A `10 muF` capacitor is charged to a potential difference of `50 V` and is connected to another uncharged capacitor in parallel. Now the common potential difference becomes `20` volt. The capacitance of second capacitor is

To solve the problem, we will follow these steps: ### Step 1: Calculate the initial charge on the first capacitor The charge \( Q \) on a capacitor is given by the formula: \[ Q = C \times V \] where \( C \) is the capacitance and \( V \) is the potential difference. Given: - Capacitance \( C_1 = 10 \, \mu F = 10 \times 10^{-6} \, F \) - Potential difference \( V_1 = 50 \, V \) Calculating the charge: \[ Q = 10 \times 10^{-6} \, F \times 50 \, V = 500 \, \mu C \] ### Step 2: Determine the total capacitance after connecting the second capacitor When the charged capacitor is connected in parallel with an uncharged capacitor, the total capacitance \( C_{eq} \) is the sum of the capacitances: \[ C_{eq} = C_1 + C_2 \] where \( C_2 \) is the capacitance of the second capacitor. ### Step 3: Use the common potential difference to find the total charge After connecting the second capacitor, the common potential difference becomes \( V_{common} = 20 \, V \). The total charge in the system remains the same because charge is conserved.
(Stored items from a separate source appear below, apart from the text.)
Computed values

With r²SCAN, we obtain for Ba$_{3}$Th$_{2}$NpN$_{6}$ (space group No. 12) a calculated E$_{g}$ (with SOC) of 0.00 eV.
Calculations on Y$_{2}$RhPt$_{3}$Si$_{4}$ (space group No. 115) with r²SCAN yield a calculated E$_{g}$ (with SOC) of 0.00 eV.
With r²SCAN, we obtain for IrPtB (space group No. 11) a calculated E$_{g}$ (with SOC) of 0.00 eV.
Calculations on Hf$_{2}$ZrTi$_{3}$N$_{6}$ (space group No. 12) with r²SCAN yield a calculated E$_{g}$ (with SOC) of 0.00 eV.
Calculations on UCTe (space group P4/nmm) with HSE yield a calculated E$_{g}$ (with SOC) of 0.00 eV.
With r²SCAN, we obtain for Pt3Ag (space group R-3m) a calculated E$_{g}$ (with SOC) of 0.00 eV.
With r²SCAN, we obtain for Ca$_{2}$SbO$_{2}$Se$_{2}$ (space group No. 12) a calculated E$_{g}$ (with SOC) of 0.00 eV.
With r²SCAN, we obtain for Mo$_{6}$PtGa (space group No. 200) a calculated E$_{g}$ (with SOC) of 0.00 eV.
With r²SCAN, we obtain for Hg3SnH4 (space group P-1) a calculated E$_{g}$ (with SOC) of 0.00 eV.
With r²SCAN, we obtain for BaLaPt$_{10}$ (space group No. 47) a calculated E$_{g}$ (with SOC) of 0.00 eV.
With r2SCAN+rVV10, we obtain for KSn$_{2}$P$_{2}$ (space group No. 166) a calculated E$_{g}$ (with SOC) of 0.00 eV.
Calculations on NiRhIr (space group No. 107) with r²SCAN yield a calculated E$_{g}$ (with SOC) of 0.00 eV.
Calculations on Cs$_{4}$KTl$_{3}$Br$_{8}$ (space group No. 166) with HSE yield a calculated E$_{g}$ (with SOC) of 4.02 eV.
Calculations on Sb$_{8}$Te$_{9}$ (space group No. 166) with HSE yield a calculated E$_{g}$ (with SOC) of 0.00 eV.
With r²SCAN, we obtain for Cu$_{2}$TiSn (space group No. 123) a calculated E$_{g}$ (with SOC) of 0.00 eV.
Calculations on Y$_{2}$Pt$_{4}$Ga$_{3}$Si (space group No. 115) with r²SCAN yield a calculated E$_{g}$ (with SOC) of 0.00 eV.
With r²SCAN, we obtain for HfPd$_{2}$Au$_{2}$ (space group No. 12) a calculated E$_{g}$ (with SOC) of 0.00 eV.
With r²SCAN, we obtain for La$_{4}$RhIr$_{2}$ (space group No. 12) a calculated E$_{g}$ (with SOC) of 0.00 eV.
With r²SCAN, we obtain for MgHfZr6 (space group P4/mmm) a calculated E$_{g}$ (with SOC) of 0.00 eV.
Calculations on Sr$_{2}$AgAuP$_{2}$ (space group No. 187) with r²SCAN yield a calculated E$_{g}$ (with SOC) of 0.00 eV.
Calculations on BaIrP (space group No. 64) with HSE yield a calculated E$_{g}$ (with SOC) of 0.00 eV.
With r²SCAN, we obtain for Cu2Au5Zn2 (space group C2/m) a calculated E$_{g}$ (with SOC) of 0.00 eV.
With r²SCAN, we obtain for La$_{2}$Ir$_{5}$B$_{4}$ (space group No. 69) a calculated E$_{g}$ (with SOC) of 0.00 eV.
With r²SCAN, we obtain for Y2Ni2Pt5Ga (space group P4/mbm) a calculated E$_{g}$ (with SOC) of 0.00 eV.
Calculations on Ca$_{5}$Bi$_{2}$As$_{2}$ (space group No. 64) with HSE yield a calculated E$_{g}$ (with SOC) of 0.00 eV.
Calculations on Y$_{2}$PtSi$_{2}$ (space group No. 127) with r²SCAN yield a calculated E$_{g}$ (with SOC) of 0.00 eV.
With HSE, we obtain for YPt$_{3}$P (space group No. 99) a calculated E$_{g}$ (with SOC) of 0.00 eV.
With r²SCAN, we obtain for Y$_{5}$PtAg$_{2}$ (space group No. 55) a calculated E$_{g}$ (with SOC) of 0.00 eV.
With r²SCAN, we obtain for Ta$_{2}$Ru$_{3}$ (space group No. 139) a calculated E$_{g}$ (with SOC) of 0.00 eV.
With r²SCAN, we obtain for Sc4TiTa3N8 (space group R-3m) a calculated E$_{g}$ (with SOC) of 0.00 eV.
With r²SCAN, we obtain for Zr$_{3}$NiIr$_{2}$Zn$_{2}$Ga (space group No. 38) a calculated E$_{g}$ (with SOC) of 0.00 eV.
Calculations on HfZr2Ni4As4 (space group Pm) with r²SCAN yield a calculated E$_{g}$ (with SOC) of 0.00 eV.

Computed values

SG4 predicts that WPtCd (P4/nmm) (-3% biaxial strain in the (001) plane) has a density of states within about 0.2 eV of the Fermi level of 0.396 states/eV per atom, an energy relative to the unstrained cell of 40.31 meV/atom and a mean in-plane stress, positive in tension of -13.37 GPa.

r2SCAN meta-GGA gives NbTaAsSb (No. 7) a mean distance from the Sb site to its 6 nearest neighbours of 2.738 Å.

DFT (PBEsol) gives ZrHf2Mg (No. 99) (remark: without LO-TO splitting) a top optical phonon of 225 cm-1.

HSE06 hybrid DFT gives AgYOTe (No. 166) (remark: without LO-TO splitting) a top optical phonon of 509 cm-1.

HSE06 hybrid DFT gives ZnNbTiHf (No. 99) a density of states within about 0.2 eV of the Fermi level of 0.942 states/eV per atom and a mean Fermi velocity of 3.727 10⁵ m/s.

PET-OMAD-S (machine-learned potential) gives Cd2CaSb2 (No. 12) a bulk modulus of 44 GPa.

PET-OMat-S (machine-learned potential) predicts that Ga2InN2Sb (No. 44) has a highest zone-centre vibration of the computed cell of 657.6 cm⁻¹.

PET-OMAD-S (machine-learned potential) gives SnCSi3 (Cm) a shear modulus (Hill average) of 57.07 GPa, a Young's modulus (Hill average) of 143.6 GPa, a highest zone-centre vibration of the computed cell of 777.2 cm⁻¹, a Poisson's ratio (Hill average) of 0.258, a Vickers hardness (empirical estimate) of 8.618 GPa and a longitudinal speed of sound in a polycrystal of 6.586 km/s.

r2SCAN meta-GGA predicts that Zr2HfLuN (No. 123) has a density of 9.440 g/cm³, a mean distance to the nearest neighbour of 2.466 Å, a lattice constant a of 4.667 Å, a lattice constant c of 4.442 Å and a mean distance from the Lu site to its 12 nearest neighbours of 3.247 Å.

HSE06 hybrid DFT gives InSeH (No. 2) (on the lattice of AuSeH) a calculated band gap of 0.00 eV.

PET-OMat-S+D3(BJ) (machine-learned potential) predicts that Hg2BeTe3 (No. 36) has a lowest optical phonon at the zone centre (negative if imaginary) of 24.07 cm⁻¹, a mean lattice thermal conductivity at 300 K of 0.941 W/(m K) and a mean lattice thermal conductivity at 300 K with a single isotope of each element of 0.945 W/(m K).

PET-OMat-S (machine-learned potential) gives Al2CuTi3 (No. 10) a bulk modulus of 113 GPa.

PET-OMAD-S (machine-learned potential) gives Zn5S3Te2 (No. 160) a shear modulus (Hill average) of 27.01 GPa, a Young's modulus (Hill average) of 70.65 GPa, an elastic constant C11 of 101.9 GPa, an elastic constant C12 of 42.24 GPa, an elastic constant C13 of 36.49 GPa and an elastic constant C33 of 117.3 GPa.

DFT (PBEsol) gives Ca2CdTe3 (P-3m1) a bulk modulus of 45 GPa.

DFT-LDA gives Al2CS (No. 122) (remark: doubtful) a hole mass (harmonic mean over directions) of 0.497 m_e.

HSEsol predicts that AlAuZr (No. 186) (on the lattice of ZrAuGa) has a density of states within about 0.2 eV of the Fermi level of 0.206 states/eV per atom.

OFR2 predicts that Rh4RuFeTi6 (No. 139) has a density of states within about 0.4 eV of the Fermi level of 0.909 states/eV per atom.

MS2 predicts that Al5Ti3 (No. 65) has a volume of 15.8 Å³/atom.

r2SCAN meta-GGA predicts that Ti2O (No. 58) has an electron-phonon coupling constant λ of 0.186 and an electrons' mean free path at 300 K of 9.468 nm.

DFT (PBEsol) gives CaAl2C2 (P-3m1) a lowest optical phonon at the zone centre (negative if imaginary) of 201.3 cm⁻¹, a mean electronic relative permittivity of 9.104 and a long-wavelength refractive index (mean over directions) of 3.017.

vdW-DF-C09 gives WZr3 (No. 71) a volume of 20.3 Å³/atom.

evGW0@r²SCAN predicts that BaCN2 (No. 166) (+0.5% biaxial strain in the (0001) plane) has a calculated smallest direct gap of 5.776 eV.

DFT-LDA gives PtZrHfSe6 (No. 156) (+1% biaxial strain in the (0001) plane) a volume of 22.5 Å³/atom.

DFT (PBEsol) gives GaCuLa (No. 44) a volume of 20.4 Å³/atom.

DFT (PBEsol) predicts that W3RuN4 (P3m1) has a density of states within about 0.2 eV of the Fermi level of 0.627 states/eV per atom.

Experimentally, TiO2 (I41/amd) has a volume of 11.35 Å³/atom (298 K, diffraction). r2SCAN meta-GGA gives anatase TiO2 (No. 141) a volume of 11.4 Å³/atom.

r2SCAN meta-GGA predicts that In2Ir3CoZr2 (No. 21) (+1% biaxial strain in the (010) plane) has a volume of 16.8 Å³/atom.

r²SCAN+D4 predicts that H2AlBr5 (No. 1) has a calculated smallest direct gap of 4.919 eV.

DFT (PBEsol) gives In3Sc2YTe6 (No. 12) a lowest optical phonon at the zone centre (negative if imaginary) of 48.35 cm⁻¹.

r2SCAN meta-GGA gives Ga2In4P3As3 (No. 25) an energy of formation of -0.39 eV/atom.

r2SCAN meta-GGA predicts that ScLiK2I6 (No. 87) (remark: doubtful) has a mean electron mass of 2.14 m_e.

r2SCAN meta-GGA gives SnCa2O4 (No. 55) (at 3 GPa) a longest distance from Ca to its first shell of neighbours of 2.750 Å and a change in volume of -2.148 %.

Thus, we can write: \[ Q = C_{eq} \times V_{common} \] Substituting the values we have: \[ 500 \, \mu C = (C_1 + C_2) \times 20 \, V \] ### Step 4: Substitute known values and solve for \( C_2 \) Substituting \( C_1 = 10 \, \mu F \): \[ 500 \, \mu C = (10 \, \mu F + C_2) \times 20 \, V \] Rearranging gives: \[ 500 = (10 + C_2) \times 20 \] ### Step 5: Isolate \( C_2 \) Dividing both sides by 20: \[ 25 = 10 + C_2 \] Now, subtracting 10 from both sides: \[ C_2 = 25 - 10 = 15 \, \mu F \] ### Conclusion The capacitance of the second capacitor \( C_2 \) is \( 15 \, \mu F \). ---